- EXERCISE BRIEF -
Even if the data beneath seems repetitive, write it all out again exactly.

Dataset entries
━━━━

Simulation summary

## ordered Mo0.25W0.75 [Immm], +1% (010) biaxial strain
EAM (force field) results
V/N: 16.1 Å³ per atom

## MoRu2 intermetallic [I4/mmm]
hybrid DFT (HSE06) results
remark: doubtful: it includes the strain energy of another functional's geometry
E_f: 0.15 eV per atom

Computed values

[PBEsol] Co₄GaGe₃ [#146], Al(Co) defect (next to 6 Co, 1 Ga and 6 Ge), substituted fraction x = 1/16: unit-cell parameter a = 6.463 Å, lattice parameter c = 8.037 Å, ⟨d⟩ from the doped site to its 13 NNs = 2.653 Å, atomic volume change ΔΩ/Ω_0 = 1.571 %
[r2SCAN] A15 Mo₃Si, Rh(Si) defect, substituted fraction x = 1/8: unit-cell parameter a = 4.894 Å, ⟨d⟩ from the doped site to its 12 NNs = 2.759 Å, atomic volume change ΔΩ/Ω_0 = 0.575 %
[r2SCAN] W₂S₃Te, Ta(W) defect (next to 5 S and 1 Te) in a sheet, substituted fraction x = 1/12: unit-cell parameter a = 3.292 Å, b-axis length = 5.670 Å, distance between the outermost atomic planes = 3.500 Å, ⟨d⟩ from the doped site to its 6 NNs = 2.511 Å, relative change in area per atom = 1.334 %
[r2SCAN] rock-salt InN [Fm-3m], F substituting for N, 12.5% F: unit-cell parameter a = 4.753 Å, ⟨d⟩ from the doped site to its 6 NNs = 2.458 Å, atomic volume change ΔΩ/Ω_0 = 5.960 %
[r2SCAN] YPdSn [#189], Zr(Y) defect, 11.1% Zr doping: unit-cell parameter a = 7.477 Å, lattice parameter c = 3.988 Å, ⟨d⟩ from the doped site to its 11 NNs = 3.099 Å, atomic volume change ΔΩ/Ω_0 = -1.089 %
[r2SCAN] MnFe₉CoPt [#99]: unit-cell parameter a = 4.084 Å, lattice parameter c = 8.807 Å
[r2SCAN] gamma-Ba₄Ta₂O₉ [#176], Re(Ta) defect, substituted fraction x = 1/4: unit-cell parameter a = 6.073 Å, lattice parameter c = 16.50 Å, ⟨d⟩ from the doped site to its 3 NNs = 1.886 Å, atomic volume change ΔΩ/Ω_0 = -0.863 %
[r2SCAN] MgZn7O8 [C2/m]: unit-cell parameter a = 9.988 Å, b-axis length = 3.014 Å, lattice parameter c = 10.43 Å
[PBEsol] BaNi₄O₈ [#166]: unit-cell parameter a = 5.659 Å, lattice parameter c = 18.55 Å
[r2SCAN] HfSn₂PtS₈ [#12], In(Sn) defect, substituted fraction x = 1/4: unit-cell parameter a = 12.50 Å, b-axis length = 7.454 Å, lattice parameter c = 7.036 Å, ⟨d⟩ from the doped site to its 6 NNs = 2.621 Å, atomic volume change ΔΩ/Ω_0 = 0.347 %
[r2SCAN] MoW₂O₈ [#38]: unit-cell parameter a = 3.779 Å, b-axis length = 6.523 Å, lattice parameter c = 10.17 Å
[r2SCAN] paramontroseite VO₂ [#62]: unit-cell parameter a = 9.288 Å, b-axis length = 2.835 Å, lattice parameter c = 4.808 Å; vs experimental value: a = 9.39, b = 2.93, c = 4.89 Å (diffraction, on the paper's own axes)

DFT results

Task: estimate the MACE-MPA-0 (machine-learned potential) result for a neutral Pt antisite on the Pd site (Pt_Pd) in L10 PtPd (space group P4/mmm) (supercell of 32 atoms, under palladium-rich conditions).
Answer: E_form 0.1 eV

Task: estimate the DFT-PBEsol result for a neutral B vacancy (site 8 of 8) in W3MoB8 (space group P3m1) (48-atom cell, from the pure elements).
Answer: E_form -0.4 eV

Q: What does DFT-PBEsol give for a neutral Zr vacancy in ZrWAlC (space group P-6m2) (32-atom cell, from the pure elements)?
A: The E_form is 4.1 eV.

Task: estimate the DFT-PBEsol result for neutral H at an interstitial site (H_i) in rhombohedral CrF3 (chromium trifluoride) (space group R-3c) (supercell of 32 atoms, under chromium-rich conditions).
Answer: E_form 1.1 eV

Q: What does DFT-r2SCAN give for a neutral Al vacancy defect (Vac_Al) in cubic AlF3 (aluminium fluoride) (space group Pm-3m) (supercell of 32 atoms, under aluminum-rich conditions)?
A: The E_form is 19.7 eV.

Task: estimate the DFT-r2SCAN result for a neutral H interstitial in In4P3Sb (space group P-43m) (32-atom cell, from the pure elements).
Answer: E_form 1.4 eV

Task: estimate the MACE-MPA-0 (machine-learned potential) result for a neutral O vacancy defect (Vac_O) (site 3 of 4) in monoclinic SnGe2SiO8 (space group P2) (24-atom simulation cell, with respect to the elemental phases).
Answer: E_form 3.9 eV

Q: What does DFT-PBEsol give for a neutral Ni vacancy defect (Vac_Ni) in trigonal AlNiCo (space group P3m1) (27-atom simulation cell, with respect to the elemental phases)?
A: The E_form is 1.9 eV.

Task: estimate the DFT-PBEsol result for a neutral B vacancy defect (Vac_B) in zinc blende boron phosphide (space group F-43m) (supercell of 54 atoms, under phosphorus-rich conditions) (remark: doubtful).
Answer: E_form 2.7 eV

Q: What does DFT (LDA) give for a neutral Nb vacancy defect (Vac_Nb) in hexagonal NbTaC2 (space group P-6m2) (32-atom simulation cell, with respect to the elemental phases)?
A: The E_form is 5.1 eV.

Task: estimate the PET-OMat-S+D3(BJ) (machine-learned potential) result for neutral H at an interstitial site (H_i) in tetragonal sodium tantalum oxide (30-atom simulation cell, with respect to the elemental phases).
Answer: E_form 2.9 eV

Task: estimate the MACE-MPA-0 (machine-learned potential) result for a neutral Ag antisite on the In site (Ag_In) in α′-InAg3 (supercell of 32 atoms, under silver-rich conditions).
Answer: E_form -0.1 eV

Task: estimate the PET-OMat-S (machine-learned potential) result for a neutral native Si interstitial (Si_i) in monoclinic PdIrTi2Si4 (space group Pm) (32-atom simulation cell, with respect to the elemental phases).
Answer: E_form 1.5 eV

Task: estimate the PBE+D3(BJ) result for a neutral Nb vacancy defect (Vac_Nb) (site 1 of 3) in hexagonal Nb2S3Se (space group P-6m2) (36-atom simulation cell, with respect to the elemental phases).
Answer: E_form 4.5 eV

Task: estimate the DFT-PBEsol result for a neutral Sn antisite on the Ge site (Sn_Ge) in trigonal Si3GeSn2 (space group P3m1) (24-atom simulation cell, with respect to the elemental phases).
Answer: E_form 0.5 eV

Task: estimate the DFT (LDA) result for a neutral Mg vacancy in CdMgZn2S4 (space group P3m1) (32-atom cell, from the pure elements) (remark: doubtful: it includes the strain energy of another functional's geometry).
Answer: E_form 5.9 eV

━━━━

- RESPONSE TO THE EXERCISE -
Simulation summary

## ordered Mo0.25W0.75 [Immm], +1% (010) biaxial strain
EAM (force field) results
V/N: 16.1 Å³ per atom

## MoRu2 intermetallic [I4/mmm]
hybrid DFT (HSE06) results
remark: doubtful: it includes the strain energy of another functional's geometry
E_f: 0.15 eV per atom

Computed values

[PBEsol] Co₄GaGe₃ [#146], Al(Co) defect (next to 6 Co, 1 Ga and 6 Ge), substituted fraction x = 1/16: unit-cell parameter a = 6.463 Å, lattice parameter c = 8.037 Å, ⟨d⟩ from the doped site to its 13 NNs = 2.653 Å, atomic volume change ΔΩ/Ω_0 = 1.571 %
[r2SCAN] A15 Mo₃Si, Rh(Si) defect, substituted fraction x = 1/8: unit-cell parameter a = 4.894 Å, ⟨d⟩ from the doped site to its 12 NNs = 2.759 Å, atomic volume change ΔΩ/Ω_0 = 0.575 %
[r2SCAN] W₂S₃Te, Ta(W) defect (next to 5 S and 1 Te) in a sheet, substituted fraction x = 1/12: unit-cell parameter a = 3.292 Å, b-axis length = 5.670 Å, distance between the outermost atomic planes = 3.500 Å, ⟨d⟩ from the doped site to its 6 NNs = 2.511 Å, relative change in area per atom = 1.334 %
[r2SCAN] rock-salt InN [Fm-3m], F substituting for N, 12.5% F: unit-cell parameter a = 4.753 Å, ⟨d⟩ from the doped site to its 6 NNs = 2.458 Å, atomic volume change ΔΩ/Ω_0 = 5.960 %
[r2SCAN] YPdSn [#189], Zr(Y) defect, 11.1% Zr doping: unit-cell parameter a = 7.477 Å, lattice parameter c = 3.988 Å, ⟨d⟩ from the doped site to its 11 NNs = 3.099 Å, atomic volume change ΔΩ/Ω_0 = -1.089 %
[r2SCAN] MnFe₉CoPt [#99]: unit-cell parameter a = 4.084 Å, lattice parameter c = 8.807 Å
[r2SCAN] gamma-Ba₄Ta₂O₉ [#176], Re(Ta) defect, substituted fraction x = 1/4: unit-cell parameter a = 6.073 Å, lattice parameter c = 16.50 Å, ⟨d⟩ from the doped site to its 3 NNs = 1.886 Å, atomic volume change ΔΩ/Ω_0 = -0.863 %
[r2SCAN] MgZn7O8 [C2/m]: unit-cell parameter a = 9.988 Å, b-axis length = 3.014 Å, lattice parameter c = 10.43 Å
[PBEsol] BaNi₄O₈ [#166]: unit-cell parameter a = 5.659 Å, lattice parameter c = 18.55 Å
[r2SCAN] HfSn₂PtS₈ [#12], In(Sn) defect, substituted fraction x = 1/4: unit-cell parameter a = 12.50 Å, b-axis length = 7.454 Å, lattice parameter c = 7.036 Å, ⟨d⟩ from the doped site to its 6 NNs = 2.621 Å, atomic volume change ΔΩ/Ω_0 = 0.347 %
[r2SCAN] MoW₂O₈ [#38]: unit-cell parameter a = 3.779 Å, b-axis length = 6.523 Å, lattice parameter c = 10.17 Å
[r2SCAN] paramontroseite VO₂ [#62]: unit-cell parameter a = 9.288 Å, b-axis length = 2.835 Å, lattice parameter c = 4.808 Å; vs experimental value: a = 9.39, b = 2.93, c = 4.89 Å (diffraction, on the paper's own axes)

DFT results

Task: estimate the MACE-MPA-0 (machine-learned potential) result for a neutral Pt antisite on the Pd site (Pt_Pd) in L10 PtPd (space group P4/mmm) (supercell of 32 atoms, under palladium-rich conditions).
Answer: E_form 0.1 eV

Task: estimate the DFT-PBEsol result for a neutral B vacancy (site 8 of 8) in W3MoB8 (space group P3m1) (48-atom cell, from the pure elements).
Answer: E_form -0.4 eV

Q: What does DFT-PBEsol give for a neutral Zr vacancy in ZrWAlC (space group P-6m2) (32-atom cell, from the pure elements)?
A: The E_form is 4.1 eV.

Task: estimate the DFT-PBEsol result for neutral H at an interstitial site (H_i) in rhombohedral CrF3 (chromium trifluoride) (space group R-3c) (supercell of 32 atoms, under chromium-rich conditions).
Answer: E_form 1.1 eV

Q: What does DFT-r2SCAN give for a neutral Al vacancy defect (Vac_Al) in cubic AlF3 (aluminium fluoride) (space group Pm-3m) (supercell of 32 atoms, under aluminum-rich conditions)?
A: The E_form is 19.7 eV.

Task: estimate the DFT-r2SCAN result for a neutral H interstitial in In4P3Sb (space group P-43m) (32-atom cell, from the pure elements).
Answer: E_form 1.4 eV

Task: estimate the MACE-MPA-0 (machine-learned potential) result for a neutral O vacancy defect (Vac_O) (site 3 of 4) in monoclinic SnGe2SiO8 (space group P2) (24-atom simulation cell, with respect to the elemental phases).
Answer: E_form 3.9 eV

Q: What does DFT-PBEsol give for a neutral Ni vacancy defect (Vac_Ni) in trigonal AlNiCo (space group P3m1) (27-atom simulation cell, with respect to the elemental phases)?
A: The E_form is 1.9 eV.

Task: estimate the DFT-PBEsol result for a neutral B vacancy defect (Vac_B) in zinc blende boron phosphide (space group F-43m) (supercell of 54 atoms, under phosphorus-rich conditions) (remark: doubtful).
Answer: E_form 2.7 eV

Q: What does DFT (LDA) give for a neutral Nb vacancy defect (Vac_Nb) in hexagonal NbTaC2 (space group P-6m2) (32-atom simulation cell, with respect to the elemental phases)?
A: The E_form is 5.1 eV.

Task: estimate the PET-OMat-S+D3(BJ) (machine-learned potential) result for neutral H at an interstitial site (H_i) in tetragonal sodium tantalum oxide (30-atom simulation cell, with respect to the elemental phases).
Answer: E_form 2.9 eV

Task: estimate the MACE-MPA-0 (machine-learned potential) result for a neutral Ag antisite on the In site (Ag_In) in α′-InAg3 (supercell of 32 atoms, under silver-rich conditions).
Answer: E_form -0.1 eV

Task: estimate the PET-OMat-S (machine-learned potential) result for a neutral native Si interstitial (Si_i) in monoclinic PdIrTi2Si4 (space group Pm) (32-atom simulation cell, with respect to the elemental phases).
Answer: E_form 1.5 eV

Task: estimate the PBE+D3(BJ) result for a neutral Nb vacancy defect (Vac_Nb) (site 1 of 3) in hexagonal Nb2S3Se (space group P-6m2) (36-atom simulation cell, with respect to the elemental phases).
Answer: E_form 4.5 eV

Task: estimate the DFT-PBEsol result for a neutral Sn antisite on the Ge site (Sn_Ge) in trigonal Si3GeSn2 (space group P3m1) (24-atom simulation cell, with respect to the elemental phases).
Answer: E_form 0.5 eV

Task: estimate the DFT (LDA) result for a neutral Mg vacancy in CdMgZn2S4 (space group P3m1) (32-atom cell, from the pure elements) (remark: doubtful: it includes the strain energy of another functional's geometry).
Answer: E_form 5.9 eV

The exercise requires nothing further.